Michael Abbott of The Brainy Gamer is putting together an undergraduate seminar on the history of the RPG (fun!), and the whole process of deciding what games to include and the reasons for that is pretty interesting — admittedly, I find syllabus construction to be an interesting process that can tell you a lot about the person teaching the class (and a simple fact of life for those of us who want to stay in the Ivory Tower). He's put together a lengthy list of RPGs that will be whittled down (with some assistance from helpful readers) to 15 titles that will fulfil his criteria:
Historical scope - I want to expose students to the historical arc of RPGs, reflecting their origins and evolution. I realise I could spend weeks on mimesis, Tolkien, PnP Dungeons and Dragons, etc., but I'm keen to get them playing and studying electronic games as soon as possible.
Breadth - It's important that I provide students with a wide range of RPG games encompassing a variety of gameplay and design variations. The syllabus needn't be a "greatest hits" collection. A classic like Chrono Trigger may or may not make the list depending on how many other Square-developed SNES JRPG titles make the list ....

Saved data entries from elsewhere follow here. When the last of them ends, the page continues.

{"formula": "B-doped Co at 600 K", "xc": "ML-r²SCAN", "ΔG_seg at grain boundaries [eV]": -1.46}
{"formula": "amorphous P36Ta30Si34", "xc": "ML-r²SCAN", "remark": "a learned potential made the glass", "formation energy relative to the pure elements [eV/atom]": -0.20}
{"formula": "TmLuCl6", "sg": "C2, No. 5", "case": "(021) facet", "xc": "ML-r²SCAN", "remark": "4f levels left out", "ionization energy [eV]": 8.27}
{"formula": "amorphous P16Te84", "xc": "ML-r2SCAN+rVV10", "remark": "a learned potential made the glass", "density [g/cm3]": 5.41}
{"formula": "NaZnPO4", "sg": "P21/c, No. 14", "case": "Cl_O center", "xc": "ML-HSE06", "remark": "further charges may be stable", "transition level ε(0/+1) measured from the VBM [eV]": 4.12}
{"formula": "TaNi2 on ZnO(10-10)", "xc": "ML-r2SCAN with HSE06 band edges", "remark": "this method failed a lab check", "n-type Schottky barrier height [eV]": -0.16}
{"formula": "Y6In8NiGe4Ir2Au", "sg": "Cm, No. 8", "xc": "ML-r²SCAN", "shear elastic modulus [GPa]": 48.9}
{"formula": "Cs3InSiAs4", "sg": "P21", "case": "temperature: 300", "xc": "ML-r2SCAN+rVV10", "isotope-pure κph at T = 300 K, averaged over directions (BTE, r2SCAN) [W/m·K]": 0.48}
{"formula": "Nb3Ta–amorphous Al2O3 interface, with 7 O/nm² at the interface", "xc": "ML-r²SCAN", "remark": "a learned potential made the glass", "unrelaxed Wad [J/m²]": 2.19}
{"formula": "Ra2LaAsO6", "sg": "Fm-3m", "xc": "ML-r²SCAN", "optical dielectric constant calculated with r2SCAN": 4.28}
{"formula": "amorphous Si15Ga11Se74", "xc": "an ML model of a learned potential", "density [g/cm3]": 3.76}
{"formula": "BaNi2Si3", "sg": "P21/c, No. 14", "xc": "ML-HSE06", "estimated energy gap [eV]": 0.00}
{"formula": "Ta49Ni11Si12", "sg": "P422, No. 89", "xc": "ML-r²SCAN", "estimated energy gap [eV]": 0.00}
{"formula": "WO2", "sg": "P42/mnm", "case": "(110) surface", "xc": "ML-r²SCAN", "surface energy γ [J/m²]": 1.48}
{"formula": "NdCo2Sc2", "sg": "I4/mmm, No. 139", "case": "(001) facet", "xc": "ML-RPBE", "oxygen adsorption energy calculated with the RPBE functional [eV]": -2.40}
{"formula": "amorphous Mg32As15In8Se45", "xc": "ML-r2SCAN with HSE06's shift", "remark": "a learned potential made the glass; this method failed a lab check", "estimated optical gap E_opt from Tauc extrapolation [eV]": 2.06}
{"formula": "ilmenite-structured MgTiO3(10−14)/Pb(001) interface", "xc": "ML-r2SCAN+rVV10", "remark": "this method failed a lab check", "work of separation [J/m²]": 0.40}
{"formula": "RbTlTiO3", "sg": "Cmcm", "xc": "ML-HSE06", "estimated energy gap [eV]": 3.87}
{"formula": "tetragonal SnO2(110) covered by cubic Pr2O3(110), coincidence cell 2", "xc": "ML-r2SCAN+rVV10", "remark": "this method failed a lab check", "work of separation [J/m²]": 1.52}
{"formula": "Cs3HTe2O8", "sg": "C2/c, No. 15", "xc": "ML-r²SCAN", "average electron effective mass [mₑ]": 0.65}
{"formula": "Mo3YScO6", "sg": "R-3c, No. 167", "xc": "ML-r²SCAN", "shear elastic modulus [GPa]": 70}
{"formula": "NiIrAg", "sg": "P4mm, No. 99", "xc": "ML-r²SCAN", "formation enthalpy [eV/atom]": 0.11}
{"formula": "interface of β-Al1.5In0.25Ga0.25O3 with β-Al0.5In0.25Ga1.25O3, (010) orientation, at the in-plane lattice constant of β-Ga2O3", "xc": "an ML model of a dielectric-dependent hybrid + spin-orbit coupling", "remark": "this method failed a lab check", "conduction-band offset (second layer minus the first layer) [eV]": -0.73}
{"formula": "amorphous 33.3Ta2O5-34.7SiO2-32HfO2 (mol%)", "xc": "ML-r²SCAN", "remark": "a learned potential made the glass", "static relative permittivity εr": 12.5}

Impact - I want to assign games that have made a notable impact or illustrate important transitions in the evolution of the medium
I'm curious to see the eventual syllabus, and Abbott has promised to keep readers in the loop regarding the final product, as well as the bibliography and reading list for the class. Sounds like exactly the kind of class I'd love to audit to offset the thrilling excitement of "The Postwar and the Idea of Japan: History and Historiography."